After our foster daughter left our home we were heartbroken.  Loosing a child that isn't your own is a...... unique experience.  We were strong for her and put the experience in a light she could understand by saying things like - So many people love you so much that you get to take turns living with them.  We also talked to her about how lucky she was to have so many safe, loving, adults in her life.  Still, reading her the last night time stories, and tucking her into bed for the last time was really, really hard.  She didn't understand what tomorrow would bring, and truthfully, neither did I! 
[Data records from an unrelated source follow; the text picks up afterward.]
With SG4, we obtain for neutral antisite Ti on the Hf sublattice (TiHf) (site 3 of 3) in Hf<sub>3</sub>Ti<sub>2</sub>W<sub>3</sub>C<sub>4</sub> (space group P3m1) (supercell size: 48 atoms) (remark: doubtful: the cells may differ in a second way, such as a distortion that only some of them made, so their differences needn't come from the stated change) an electronic DOS in a window of about ±0.4 eV centered on the Fermi energy of 0.741 states/eV per atom.
Calculations on the (0001) palladium surface (space group R-3m) (slab thickness = 4.5 Å) with WC yield an electronic DOS in a window of about ±0.2 eV centered on the Fermi energy of 2.344 states/eV per atom.
Calculations on SnPb<sub>5</sub>SeTe<sub>3</sub>S<sub>2</sub> (space group Pm) with r²SCAN yield a mean atomic volume of 32 Å³/atom.
Calculations on the (10-11) MoPd<sub>4</sub> surface (space group R-3m) (slab thickness = 7.1 Å) with PBEsol (remark: doubtful) yield an electronic DOS in a window of about ±0.2 eV centered on the Fermi energy of 1.481 states/eV per atom.
Calculations on the (110) surface of CaInAs (space group P4/nmm) (11.7 Å film) with LDA (remark: doubtful: it includes the strain energy of another functional's geometry) yield a γ<sub>surf</sub> of 0.5 J/m^2.
Calculations on Ba<sub>4</sub>Hf<sub>2</sub>ZrTiS<sub>12</sub> (space group I4mm) with TM yield a hole effective mass (harmonic mean over directions) of 0.599 mₑ.
With SevenNet-l3i5 (machine-learned potential), we obtain for P at the O position (PO) (site 1 of 2) in La<sub>3</sub>YO<sub>6</sub> (space group R-3) (on 1 of 24 sublattice sites) a substitution energy E<sub>sub</sub> of 6.1 eV.
With PBEsol, we obtain for Zn at the As position (ZnAs) (9-fold site) in CaPd<sub>6</sub>As<sub>4</sub> (space group P-6m2) (on 1 of 12 sublattice sites) an electronic DOS in a window of about ±0.4 eV centered on the Fermi energy of 0.483 states/eV per atom.
Calculations on Ga<sub>6</sub>Te<sub>4</sub>SeS (space group Cm) with MACE-MPA-0+D3(BJ) (machine-learned potential) yield a modulus of rigidity (Hill average) of 13.36 GPa, a VRH Young's modulus of 33.56 GPa and a Poisson's ratio (Voigt–Reuss–Hill average) of 0.256.
With HSE06, we obtain for Zr6C3N2 (space group C2/m) an electronic DOS in a window of about ±0.4 eV centered on the Fermi energy of 0.260 states/eV per atom.
With LDA, we obtain for the neutral S vacancy (VS) in Zr<sub>2</sub>CuS<sub>4</sub> (space group I4<sub>1</sub>/amd) (supercell size: 28 atoms) an electronic DOS in a window of about ±0.4 eV centered on the Fermi energy of 0.444 states/eV per atom.
Calculations on a neutral Pt vacancy (site 2 of 3) in Ca2Pt4ZnSi3 (space group P-4m2) (40-atom cell) with r²SCAN yield an average outward movement of the atoms coordinating the defect site of -0.040 Å and a maximum host-atom displacement of 0.093 Å.
With MVS, we obtain for V8Mo (space group I4/mmm) an electronic DOS in a window of about ±0.2 eV centered on the Fermi energy of 1.403 states/eV per atom.
With PBEsol, we obtain for BaMg2Ge2 (space group I4/mmm) an electronic DOS in a window of about ±0.4 eV centered on the Fermi energy of 0.356 states/eV per atom.
Calculations on Zn substituting for Ga (site 4 of 7) in Ga7AlN6As2 (space group P3m1) (1 in 21) with r²SCAN yield an electronic DOS in a window of about ±0.4 eV centered on the Fermi energy of 0.080 states/eV per atom.
Calculations on At<sub>2</sub>Br<sub>5</sub>Cl (space group Cm) with SCAN+rVV10 yield a hole effective mass (harmonic mean over directions) of 1.330 mₑ and an alloy formation enthalpy from the Cmc21 parent compounds AtCl<sub>3</sub> and AtBr<sub>3</sub> of -2.369 meV atom⁻¹.
Calculations on the (100) surface of Pd2NiF8 (space group C2/m) (8.9 Å film) with WC (remark: not the ground state; doubtful) yield a spin polarization near E<sub>F</sub> of -30.07 %.
Calculations on a sheet of MoSSe (space group Pnnm) (1 layer) with rVV10 yield a formation enthalpy of -0.7 eV/atom.
With PBEsol, we obtain for Zn at the Fe position (ZnFe) in La<sub>2</sub>FeAlO<sub>6</sub> (space group I4/m) (on 1 of 4 sublattice sites) (remark: not the ground state) a net spin magnetic moment per cell of 14 Bohr magnetons and a max. atomic spin moment m<sub>s</sub> of 3.797 Bohr magnetons.
Calculations on scandium sesquitelluride (space group R-3c) with r²SCAN yield a C<sub>33</sub> of 87.17 GPa, a C<sub>44</sub> of 33.26 GPa, a Poisson's ratio (Voigt–Reuss–Hill average) of 0.283, a polycrystalline P-wave velocity of 4.113 km s⁻¹, a transverse acoustic velocity v<sub>T</sub> in polycrystalline form of 2.262 km s⁻¹ and a Debye temperature derived from elastic moduli of 240.2 K.
With HSE06, we obtain for Ga at the Sn position (GaSn) (site 3 of 4) in MgLa<sub>2</sub>Sn<sub>9</sub> (space group P4/mmm) (on 1 of 18 sublattice sites) (remark: doubtful: it includes the strain energy of another functional's geometry) a substitution energy E<sub>sub</sub> of 0.1 eV.
With optB88-vdW, we obtain for the neutral Sn self-interstitial (Sn<sub>i</sub>) in Sr<sub>2</sub>PdNi<sub>3</sub>Sn<sub>4</sub> (space group P-4m2) (supercell size: 30 atoms) an electronic DOS in a window of about ±0.4 eV centered on the Fermi energy of 0.554 states/eV per atom.
With PBEsol, we obtain for the (11-20) surface of Y2ZnGa3 (space group P3m1) (6.5 Å film) a γ<sub>surf</sub> of 1.4 J/m^2.
With HSEsol, we obtain for the (110) Au<sub>4</sub>Si surface (space group I-42m) (slab thickness = 4.0 Å) (remark: doubtful: it includes the strain energy of another functional's geometry) a γ<sub>surf</sub> of 1.0 J/m^2.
Simulation summary

crystal & space group & method & remark & result \\
\hline
Y2RhIrIn4 & No. 38 & r²SCAN & metallic, and in good metals electrons carry most of the heat & bulk-to-shear modulus ratio 3.06; longitudinal wave velocity 4.02 km/s; transverse speed of sound 1.92 km/s; mean acoustic wave velocity 2.15 km/s; characteristic Debye temperature Θ 230 K; minimal lattice thermal conductivity (k_min) 0.56 W m-1 K-1 \\
WMo3 & Cmcm & r²SCAN & - & W 5d PDOS at EF (states/eV/W atom) 0.34; Mo 4d PDOS at EF (states/eV/Mo atom) 0.45 \\
KSiF5 & No. 44 & r²SCAN & - & electron effective mass along [010] 0.62 m_0; electron mass parallel to the c-axis 0.64 m_0; effective electron mass in the a direction 0.66 m_0 \\
Mn2AuC & No. 166 & r²SCAN & - & unscreened free-electron (Drude) plasma energy 2.27 eV; smallest principal value of unscreened ħω_p 1.53 eV; ħω of the lowest plasmon 10.74 eV; LSPR quality factor −ε′/ε″ (λ = 633 nm) 0.22; solar absorptivity of the opaque material 40 %; VLT (10 nm film) 29 % \\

compound & symmetry & case & theory & remark & result \\
\hline
KBa3Cu8S8 & C2/m & - & r²SCAN & - & computed electronic band gap 0.0 eV \\
tetragonal Al$_2$Zn$_2$Ru$_5$NaAs & P4/nmm, no. 129 & - & r²SCAN & the magnetic order is undecided & largest atomic magnetic moment 0.47 μ_B; μ$_{0M}$ 0.00 T; absolute spin polarisation at the Fermi level 0.00 %; energy of the lowest non-ferromagnetic order relative to the ferromagnetic state -2 meV per magnetic atom \\
hexagonal Al$_7$Ga$_2$As$_9$ & P6$_3$cm, no. 185 & - & r2SCAN+rVV10 & - & heat of formation -0.6 eV per atom \\
CaIr2B2 & Fddd & - & r2SCAN+rVV10 & - & heat of formation -0.7 eV per atom \\
tetragonal Be$_3$ZnSe$_4$ & I-42m, no. 121 & As on the Se site & the study of a defect (r2SCAN+rVV10, against HSE06's band edges, with one trapped carrier's self-interaction removed) & - & defect formation energy for a midgap Fermi level, minimized over the allowed atomic chemical potentials 0.44 eV \\
triclinic Cd$_3$Bi$_2$OF$_{10}$ & P1, no. 1 & - & r2SCAN+rVV10 & - & bulk elastic modulus 70 GPa \\
orthorhombic RhBiO$_3$ & Pnma, no. 62 & - & r²SCAN & - & total magnetic moment per atom 0.0 μB per atom \\
triclinic ReMo$_5$YSe$_8$ & P1, no. 1 & - & r²SCAN & - & V/N 21 Å^3/atom \\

Cs3Nb2Cl9 (space group #194) | r2SCAN+rVV10 | theoretical density 3.71 g/cm³ | energy relative to competing phases -13 meV atom⁻¹ | energy of cohesion 3.99 eV/atom
Ti3MoN4 (space group #221) | r2SCAN | theoretical density 6.37 g/cm³ | energy relative to competing phases 95 meV atom⁻¹ | energy of cohesion 6.35 eV/atom | total density of states (TDOS) at E_F 0.56 per eV per atom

InSbSe2Te, free-standing 2D crystal, in the BiSbSe2Te lattice by GGA-PBEsol (remark: doubtful) => E_vac − E_VBM 5.7 eV
In3GaN2As2 (P-4m2), +2% biaxial strain in the (100) plane, other dimensions held by GGA-PBEsol => density of electronic states g(E) within roughly 0.4 eV on either side of the Fermi level 0.192 states/eV per atom, elastic strain energy 8.423 meV/atom, direction-averaged in-plane stress σip (positive for tension) 3.336 GPa
hcp Ru (P63/mmc, #194) by GGA-PBE => density of electronic states g(E) within roughly 0.2 eV on either side of the Fermi level 0.838 states/eV per atom
Hg2BiBr (mercury bismuth bromide) (P3m1, #156) by PET-OMAD-S (machine-learned potential) => heat of formation -0.1 eV per atom
Sc-Gd compound ScGd (Pm-3m, #221) by r²SCAN (remark: not the ground state) => density of electronic states g(E) within roughly 0.2 eV on either side of the Fermi level 1.433 states/eV per atom, mean Fermi velocity ⟨vF⟩ 3.024 10⁵ m/s, spin polarization near the Fermi level 20.82 %, largest local spin magnetic moment μ_spin 6.930 μB
In3Ga5TeSe7 (Cm, #8) by PBE+D3(BJ) => shortest Te–neighbor distance in the first coordination shell 2.635 Å, longest Te bond length in the first coordination shell 2.791 Å
MoWO5 (molybdenum tungsten oxide) (Cmmm, #65) by GGA-PBE => density of electronic states g(E) within roughly 0.4 eV on either side of the Fermi level 0.347 states/eV per atom
wurtzite AlN (P63mc, #186), -1.5% equibiaxial strain in (0001) by PET-OMAD-S+D3(BJ) (machine-learned potential) => mean atomic volume 10 Å3/atom; vs experiment: unstrained AlN (P63mc): volume = 10.43 Å³/atom (diffraction)
Sr2TiRuO6 (strontium titanium ruthenium oxide) (I4/m, #87) by LDA (VWN) => density of electronic states g(E) within roughly 0.2 eV on either side of the Fermi level 0.566 states/eV per atom
Tl3B2Ta2NbO12 (Amm2) by r²SCAN => mean atomic volume 13 Å3/atom
Al5Co3 (Im-3m) by LDA => density of electronic states g(E) within roughly 0.2 eV on either side of the Fermi level 0.588 states/eV per atom, largest local spin magnetic moment μ_spin 0.000 μB
CsAuBr2Cl (Cm), -1% biaxial strain in the (100) plane by GGA-PBEsol => mean atomic volume 32 Å3/atom
Mg3ZnSe4 (magnesium zinc selenide) (P-6m2, #187) by GGA-PBEsol => wavenumber of the lowest-lying optical phonon at the Brillouin zone centre (negative if imaginary) -45.51 cm-1
Pb3Si3P8 (P-6, #174) by GGA-PBEsol => crystal density 4.433 g cm⁻³, ⟨dNN⟩ 2.369 Å, cell parameter a 10.54 Å, lattice parameter c 3.715 Å, average of the 4 shortest interatomic distances from the Pb site 2.686 Å
BaAlGaO3Br2 (P-62c, #190) by GGA-PBEsol => crystal density 4.927 g cm⁻³, ⟨dNN⟩ 2.184 Å, cell parameter a 5.630 Å, lattice parameter c 10.85 Å, average of the 2 shortest interatomic distances from the Br site 2.712 Å
HfTa2C3 (hafnium tantalum carbide) (C2/m, #12) by r²SCAN => mean atomic volume 12 Å3/atom
Bi2LuAlO6 (bismuth lutetium aluminum oxide) (P4/mmm, #123) by r²SCAN => heat of formation -2.0 eV per atom
CoIrSi4 (cobalt iridium silicide) (P4/mmm, #123) by MACE-MPA-0 (machine-learned potential) (remark: without LO-TO splitting) => ω_max(Γ) 356 cm-1
FeCo2Si6 (iron cobalt silicide) (P-3m1, #164), -2% uniaxial deformation along [0001] by GGA-PBEsol => average transverse strain 0.695 %
CuAu-I ordered InGaAs2 by MACE-MPA-0 (machine-learned potential) => bulk modulus K 56 GPa
CoAs (P63/mmc) by r²SCAN => mean atomic volume 13 Å3/atom; vs experiment: CoAs (Cmcm): volume = 13.43 Å³/atom (diffraction)
GeHf3O8 (Amm2, #38) by LAK (remark: doubtful: it includes the strain energy of another functional's geometry) => relative energy E_rel (reference: Pmmm ordering) -6.918 meV/atom
SiGe5N8 (Pm, #6), +1.6% equibiaxial strain in (001) by HSE06@PBE => calculated direct gap Eg,dir 3.840 eV
LiAsO2 (P4mm, #99) by LDA (remark: doubtful) => reciprocal of the direction-averaged inverse hole effective mass 1.091 m_0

We drove her to her new home and helped her get acquainted.  She showed us her new room and we met all their pets.  It turns out that handing off a child you had really hoped to adopt, and sending her with people you don't know so you don't trust, (and truthfully I wasn't very confident in their abilities) is a really awkward situation.  It consists of saying things like "you can call anytime" while exchange phone numbers.  Then you take a minute to teach them about how Facetime works - even though you all know you won't be calling often.  It also includes a lot of internal thoughts like when they show you her new room and you think"wow, I would never decorate like this!"  But then as they are introducing you to all her new pet horses and you see her face light up  there is a glimmer of hope.




They can offer her somethings that I never could - like several pet horses!  I remember that there is something about horses that is very healing and good for the soul.  They are healing and help with trauma.  I saw her new dad excited to get to hold her and it helped calm my nerves a bit.  We unload the car seat, and her 3 bags of possessions and drove away holding hands in an extremely quiet car.

Then things eerily went right back to the way they were - We were able to sleep 8+ hours on the weekends, we could just pick up and go to a movie on a whim.  We could schedule weekend getaways.  It was odd, but the ease of being childfree was much more appreciated than before!  We won't be doing foster care again for awhile, because letting her go was really, REALLY hard.